The last two years HD has generated about $6.5 billion in cash flow from operations annually and bought back $2.5 billion in stock each year. There is plenty of room to juice this amount up and make significant progress this year. A $4 billion buyback would reduce shares outstanding by almost 5% next year and still leave room to bump up the dividend again. In lieu of that, a big one time dividend ought to quiet the heard and make the short term folks happy enough to squash the Supply sales caterwauling.
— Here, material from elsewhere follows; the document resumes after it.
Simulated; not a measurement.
{"formula": "Sr2Si", "space_group": "Pnma", "property": "point defect", "of": {"defect": "C on Si's site"}, "method": {"name": "HSE06 supercell at one k-point, with the atoms held where r²SCAN left them after a search in PBEsol, and corrected for its size", "program": "VASP 6.6.1, with our DFT code for the band gap and the permittivities, and pydefect 0.10.1 for the correction", "known_error": "This sort of defect wasn't checked systematically, but donors' levels deeper than 0.1 eV were 0.3 eV from measured ones on average, and anion vacancies' 0.5 eV."}, "notes": ["Charges from +4 to −2 were calculated, in a supercell of 48 atoms whose images lie 12.6 Å apart. There, at one mean-value k-point, away from Γ, VASP relaxed 27 defect structures with PBEsol, and then, with r²SCAN, the best at each charge that the defect held. A relaxation stops, often at its first step in the second functional, once it is predicted to gain under 4 meV more in the first or 8 meV in the second, and that gain is counted. One that runs out of steps may have up to 50 meV left. The size correction (after Kumagai and Oba) uses a static permittivity of 22 to 26 by axis.", "VASP then ran HSE06 on six of the defect's structures and on the perfect cell, with the atoms held. Those are the states that were stable in r²SCAN or might become so, and the hybrid hasn't tested any other charge. The valence-band top is the perfect cell's highest level, moved by r²SCAN's step from its k-point to the true top, and the gap of 0.8 eV is HSE06's by our DFT code."], "caution": "Some of these results are doubtful; see the notes after them.", "values": {"host_band_gap_eV": 0.82, "stable_charges": [2, 1, 0], "transition_levels": [{"charges": "+2/+1", "above_valence_band_eV": null, "below_conduction_band_eV": null}, {"charges": "+1/0", "above_valence_band_eV": 0.66, "below_conduction_band_eV": 0.16}]}, "structure": {"cell": {"a": 8.132, "b": 5.142, "c": 9.58}, "sites": [["Sr", "4c", 0.0187, 0.25, 0.1739], ["Sr", "4c", 0.1506, 0.25, 0.5785], ["Si", "4c", 0.2532, 0.25, 0.8985]], "relaxed_in": "r²SCAN", "starting_structure": "a measured one from the Crystallography Open Database"}, "ground_state": {"method": "r²SCAN", "program": "our DFT code", "energy_above_hull_meV_per_atom": 0, "magnetic_order": "none"}, "notes_on_the_results": {"notes": ["A carrier that is widely spread in r²SCAN isn't shown to be localised in the hybrid. In so small a cell its exchange with itself and the size correction then make its level too deep, so that isn't settled.", "As the Fermi level rises through the gap, the defect's charge goes from +2 to +1, then 0. (+2/+1) isn't settled, and came out 0.27 eV above the valence-band top and 0.55 eV below the conduction-band bottom. (+1/0) lies 0.66 eV above the valence-band top and 0.16 eV below the conduction-band bottom. No negative state was found to be stable in the gap (though the crossing (0/−1) lies only 0.11 eV inside the conduction band).", "Counting from the valence-band top, the study from r²SCAN's energies, in the same gap, has (+2/+1) at 0.19 eV; (+1/0) at 0.72 eV.", "At a charge of 0, it has 1 Si at 1.87 Å and 4 Sr at 2.64 to 2.94 Å, where Si had 9 Sr at 3.18 to 3.83 Å (of which 5 Sr are now 5.32 to 5.73 Å away), and lies 3.5 Å off the site. At a charge of +1, with one unpaired electron and 53% of the atoms' spin on one C, it has 1 Si at 1.86 Å and 4 Sr at 2.68 to 2.92 Å, where Si had 9 Sr at 3.18 to 3.83 Å (of which 5 Sr are now 5.34 to 5.71 Å away), and lies 3.5 Å off the site. At a charge of +2, with two unpaired electrons and 48% of the atoms' spin on one C, it has 1 Si at 1.83 Å and 4 Sr at 2.71 to 3.00 Å, where Si had 9 Sr at 3.18 to 3.83 Å (of which 5 Sr are now 5.30 to 5.75 Å away), and lies 3.5 Å off the site.", "That near the valence-band top, and at so high a charge, (+2/+1) may not lie in the gap at all, given the error of the correction for the cell's size.", "Each charge's spin was chosen at a k-point that splits degenerate levels, and in PBEsol unless another came close there, so a higher one may be the true one. At a charge of 0, +1 and +2 it has moved so far that it is really an interstitial beside a vacancy. An electron that might trap itself beside it wasn't sought. Only the nearest neighbours are listed, so longer bonds may be left out.", "The remaining notes are on the crystal's structure and ground state.", "At its size, the gap in r²SCAN is typically 20 to 40% too narrow, by our tests, and can be under half the real one."]}, "run_times": {"this_property": ["Our DFT code, r²SCAN single point (12 atoms, 24 k-points): 4 s on 4 vCPUs (Intel Xeon 6975P-C).", "Our DFT code, HSE06 single point with band energies (12 atoms, 54 k-points, bands at 3 k-points): 86 s on 32 vCPUs (AMD EPYC).", "Our DFT code, r²SCAN single point with band energies (12 atoms, 54 k-points, bands at 4 k-points): 6 s on 4 vCPUs (AMD EPYC 9R45).", "Our DFT code, r²SCAN DFPT Γ-point phonons, permittivity and Born charges with their ground state (12 atoms, 108 k-points, further k-points of its own for the field's response): 5.6 min on 4 vCPUs (Intel Xeon 6975P-C).", "pydefect, finite-size charge corrections, 41 runs: 2 to 4 s each on 4 vCPUs (AMD EPYC), summing to 1.8 min.", "Its runs, timed or not, include those on the perfect crystal, and the semilocal search for the defect's structures."]}}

HD grew eps 20%, trades at a pe of 14 (pe/eg of .7, great), has huge cash flows from operations, a growing the dividend, is buying back stock has and a total return yield (my calculation) of 7.8%. There is nothing not to like, I just will not own this company without the supply business. It is too valuable long term. Now, the stock ran up in anticipation of the sale and I expect it might fall should they decide not to do it. It would then be a good buying opportunity.

February 28th is the big day. HD will announce more details at it’s investors conference. Then we will see if Blake has any stones or not. We can assume from what he said earlier that once the integration of supply into retail begins, he would be unlikely to undo it. That leaves us in a “*hit or get off the pot scenario”. Blake needs to either start the integration or start the sale, choose a path. Here’s hoping he recognizes what he has. I said before I would want to own HD shares if they kept the supply business and will gladly apologize for my unfortunate characterization of Mr. Blake as “Bendover Blake” in my previous post, if he makes the right choice.

5 replies on “Home Depot – Do I Owe Blake An Apology?”

Never write anything BC -Before Coffee! Though the Robert Blake mistake was, well, a mistake… I don’t think a jury of impartial investors listening to the same conference call you heard would acquit anyone at Home Depot for the travesty of selling an over-acheiving HD Supply. I agree with your very good article.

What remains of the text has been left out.